Has the SNP presided over an increase in the education attainment gap? 

An answer to this question becomes increasingly difficult due to the wholescale changes to the Scottish education system over the past 11 years.

Their latest hare-brained scheme is for statutory testing of primary one children. Despite repeated warnings from teachers, parents and education professionals the SNP has ploughed on with this very sinister plan.

There are enough children in our society who have low self-esteem and suffer from mental health issues and poverty. These kids need the care and support of experienced education experts; the teachers.

The experts say these tests offer little or no statistical value and create a data monster to be analysed by civil servants and argued over by future generations of politicians. Meanwhile, our teachers and very young children will be traumatised and upset by the unnecessary disruption and extra workload.

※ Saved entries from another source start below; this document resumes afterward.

First-principles data

When TlCoCl₃ (thallium cobalt trichloride) (#194) (double counting: following, kelvin: 600) is calculated with PBEsol+DMFT at 600 K, the magnetic-ion contribution to the states at the poorer edge of that gap is 89 %.
When ZnGa4TcTe8 (P-4) (double counting: following, kelvin: 600) is calculated with PBEsol+DMFT at 600 K, the magnetic-ion contribution to the states at the poorer edge of that gap is 33 %.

ScLaB2O6 (space group R-3), Sr(La) center, 1 of 4 replaced by r2SCAN+D3(BJ)-ATM → total magnetic moment per cell 0.996 μB, highest spin magnetic moment among all atomic sites 0.058 μB
In3CoSc3Ge2 (space group P31m) by SOGGA11 → density of states within about 0.4 eV of the Fermi energy 0.467 states/eV per atom
Sb2SeTe2 (space group P2/m), sheet, 2 layers by r2SCAN+D3(BJ) → ionization energy 5.03 eV
Pd4PtFe5 (110) surface (space group P4/mmm), thickness t = 7.6 Å by r2SCAN → net magnetic moment μ 1.78 μB/atom
Al8AgCuRh2 (space group P-1), O(i) (q = 0) center, pure-element reservoirs, 24-atom supercell by HSE06 (remark: doubtful: it includes the strain energy of another functional's geometry) → ΔEf -2.76 eV
Sc3As2Te (space group P63/mmc), Te(Sc) (q = 0) center (next to 3 As and 3 Te), 48 atoms/cell by TM → density of states within about 0.4 eV of the Fermi energy 0.330 states/eV per atom
SnKH (space group Ama2) by PET-OMat-S+D3(BJ) (machine-learned potential) (remark: without LO-TO splitting) → top zone-centre optical mode 1406 cm-1
SnGa2I6 (space group R3) by HSE06+D3 → computed Eg^dir 2.674 eV, harmonic mean of the directional hole effective masses 1.128 m_0
Pt3TeS3Se2 (space group P3m1), neutral Te vacancy, 36-atom cell, from the pure elements by HSE06+D3(BJ) (remark: doubtful: it includes the strain energy of another functional's geometry) → ΔEf 2.43 eV
PbCaSr (space group Pnma), Sn(Pb) center, 1 of 8 replaced by r2SCAN+rVV10 (remark: doubtful: it includes the strain energy of another functional's geometry) → substitutional energy -0.17 eV
La4N2SSe2 (010) surface (space group C2/m), thickness t = 4.0 Å by HSE06 → conduction band minimum below the vacuum level 1.89 eV
Zr2O (space group P-31m), Va(O) (q = 0) center (site 2 of 2), 27 atoms/cell by LDA (remark: doubtful: the average over energy may be far from the value at the Fermi level itself, and can even change the other way) → density of states within about 0.4 eV of the Fermi energy 0.569 states/eV per atom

Q: What does r2SCAN meta-GGA give for CaCu3Al5 (space group Cmcm)?
A: The nearest neighbours (Cu–Al) is 2.39 Å and the nearest neighbours (Ca–Cu) is 3.29 Å.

The answer to the original question? A significant attainment gap has endured, but now one in five children leave primary school barely able to read and write.

The micro management of our education system is a sinister development and a sign of the control freakery that our government seems to readily indulge.

Our children are not robots and neither are our teachers.

An update on the council’s new zero tolerance approach to tackling domestic abuse within West Dunbartonshire – No home for Domestic Abuse – has been produced for our next housing committee meeting.

A recent report outlined that the highest rate of incidence of domestic abuse recorded by Police Scotland was in West Dunbartonshire. The police changed their approach to this major social problem many years ago and continue to be a major factor in tackling it.

The council policy states “The central principle of the No Home for Domestic Abuse initiative is to create the conditions that allow victims and families to remain in their home and to move the perpetrator.”